Monday, June 22, 2009

UN Convention on the Rights of the Child

Clicking on the title link above will take you directly to the UN Convention on the Rights of the Child, and you can then read it for yourself.

Parents in America, we don't face a single threat today that is greater than this piece of legislation. The US is one of the few members of the UN that has not ratified this convention, and it is vitally important that we never do so.

First, a point of law in America. Foreign treaties trump all US federal and state law, once we become party to the treaty. So regardless of any rights you have as a parent currently, once the Convention is ratified you will have what that document says you have, and no more. Why does this matter?
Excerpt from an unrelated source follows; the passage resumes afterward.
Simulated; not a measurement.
{"formula": "LuCu2Si2", "space_group": "I4/mmm", "property": "relaxed structure and formation energy", "method": {"name": "r²SCAN", "program": "dft", "known_error": "On alloys and other crystals with few anions or none in our tests, it missed measured formation enthalpies by 0.05 eV per atom and volumes by 1.5% on average."}, "notes": ["A learned potential took the relaxation's first steps, and DFT finished it. No distortion of lower symmetry was looked for, except any that an order of spins or orbitals brings, so the crystal may be unstable against one.", "The hull is built from a list of measured and predicted phases of these elements, in the same method. Most of those were relaxed by a learned potential and then loosely by DFT, which in a few left the potential's cell as it was.", "In our tests the cohesive energies of 22 transition metals missed by 0.4 eV per atom on average, and a compound carries its elements' errors in proportion.", "The states at the Fermi level are averaged over about 0.1 eV.", "The formation energy is relative to hcp Lu (ferromagnetic in r²SCAN, unlike the real metal; the moments lower it by about 25 meV per atom), fcc Cu and diamond Si.", "Our list of phases has no other structure of this formula, so none was compared."], "values": {"formation_energy_eV_per_atom": -0.573, "energy_above_hull_meV_per_atom": 0, "cohesive_energy_eV_per_atom": 4.86, "band_gap_eV": 0.0, "states_at_fermi_level_per_eV_per_atom": 0.19, "unenhanced_sommerfeld_coefficient_mJ_per_K2_per_mol_of_atoms": 0.45, "density_g_per_cm3": 7.92, "volume_Å3_per_atom": 15.03, "magnetic_order": "none", "dimensions_of_bonding": 3, "is_polar": false, "nearest_neighbours_Å": {"Si–Si": 2.31, "Cu–Si": 2.35, "Lu–Si": 2.98}, "neighbours": {"Lu": "8 Si at 2.98 Å and 8 Cu at 3.15 Å", "Cu": "4 Si at 2.35 Å, 4 Cu at 2.75 Å and 4 Lu at 3.15 Å", "Si": "1 Si at 2.31 Å, 4 Cu at 2.35 Å and 4 Lu at 2.98 Å"}, "shortest_distances_of_other_pairs_Å": {"Lu–Lu": 3.89}, "lowest_mixture_of_other_formulas": [{"formula": "Lu3Cu4Si4", "space_group": "Immm", "share_of_atoms": 0.733, "formation_energy_eV_per_atom": -0.658, "structure_is_from": "the Materials Project"}, {"formula": "Cu4Si", "space_group": "P2_13", "share_of_atoms": 0.167, "formation_energy_eV_per_atom": -0.081, "structure_is_from": "our own calculations"}, {"formula": "Si", "share_of_atoms": 0.1}], "energy_above_that_mixture_meV_per_atom": -77}, "measured": ["Measured: Sommerfeld coefficient 0.46 mJ/(K²·mol of atoms) (polycrystal, low-temperature specific heat).", "Measured: band gap 0 eV (a metal, no gap)."], "structure": {"cell": {"a": 3.889, "c": 9.935}, "sites": [["Lu", "2a", 0, 0, 0], ["Cu", "4d", 0, 0.5, 0.25], ["Si", "4e", 0, 0, 0.3836]], "relaxed_in": "r²SCAN", "before_relaxation": {"source": "a calculated one from the Materials Project", "space_group": "I4/mmm", "cell": {"a": 3.883, "c": 9.953}, "sites": [["Lu", "2a", 0, 0, 0], ["Cu", "4d", 0, 0.5, 0.25], ["Si", "4e", 0, 0, 0.3841]]}}, "notes_on_the_results": {"notes": ["The relaxed crystal is itself among the listed phases, one from the Materials Project, and the Materials Project or the COD lists a sample in its space group.", "No lower state came from starting with parallel spins."]}, "run_times": {"relaxation_and_ground_state": ["r²SCAN single point, 5 runs (5 atoms): from 8 s (147 k-points, spin-polarised) to 44 s (512 k-points, spin-polarised, light settings) on 4 vCPUs (AMD EPYC), summing to 1.8 min.", "r²SCAN relaxation (5 atoms, 512 k-points, 4 steps): 42 s on 4 vCPUs (AMD EPYC).", "r²SCAN single point with band energies (5 atoms, 576 k-points, bands at 284 k-points): 23 s on 4 vCPUs (AMD EPYC).", "Together these used 11 vCPU-minutes."]}}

Because of the legal precedents that have already been set in other countries, and international law.

The problem with this Convention is not so much in the specific language of the actual document, but the fact that it is very vague and open to interpretation. Several countries have considered it to say that your child has a right to a state education, such as Germany, where homeschooling is illegal. Parents have been interfered with by the state for 'forcing' their children to go to church; or 'forcing' their religious views on their children (again, versus those views taught in government schools). Discipline can also become very dangerous for parents, in that this document shifts all the concern in discipline to the child's 'self-esteem' and 'emotional well-being.' Any focus on correcting wrongful and immoral behavior is lost, and so tough discipline is seen as abusive once the mindset behind this Convention is embraced.

I would encourage you to go to www.parentalrights.org and sign up for their informational emails. Also, please call or email your Congressmen to ask them to vote against the Convention.

My last thoughts on this are some questions to ask yourself:
*If the UN is truly concerned with the rights of children, why is it the largest supporter of abortion in the world? Wouldn't the right to be born in the first place have to be adequately addressed, before we can speak to these other rights of children?
*If the goal of the Convention is to defend the individual liberties of children, why is it so important that America sign? We have always led the world in the cause of individual liberty (for better or worse). If this Convention does not change anything for American families - which is the main argument from it's proponents - then why is the Convention necessary here in America? Are we not then passing a law just to have a law?

I would submit to you that there is an agenda at work here, and the issue, as always, is power. This Convention places power into the hands of the State at the cost of power from the hands of parents. Biblically, we are called as children to honor our father and our mother, not the village it took to raise us (Exodus 20:12, Ephesians 6:1-3). I do not believe that the order God placed into society from the beginning needs to be changed - raising children is, and should remain, the responsibility of the parent.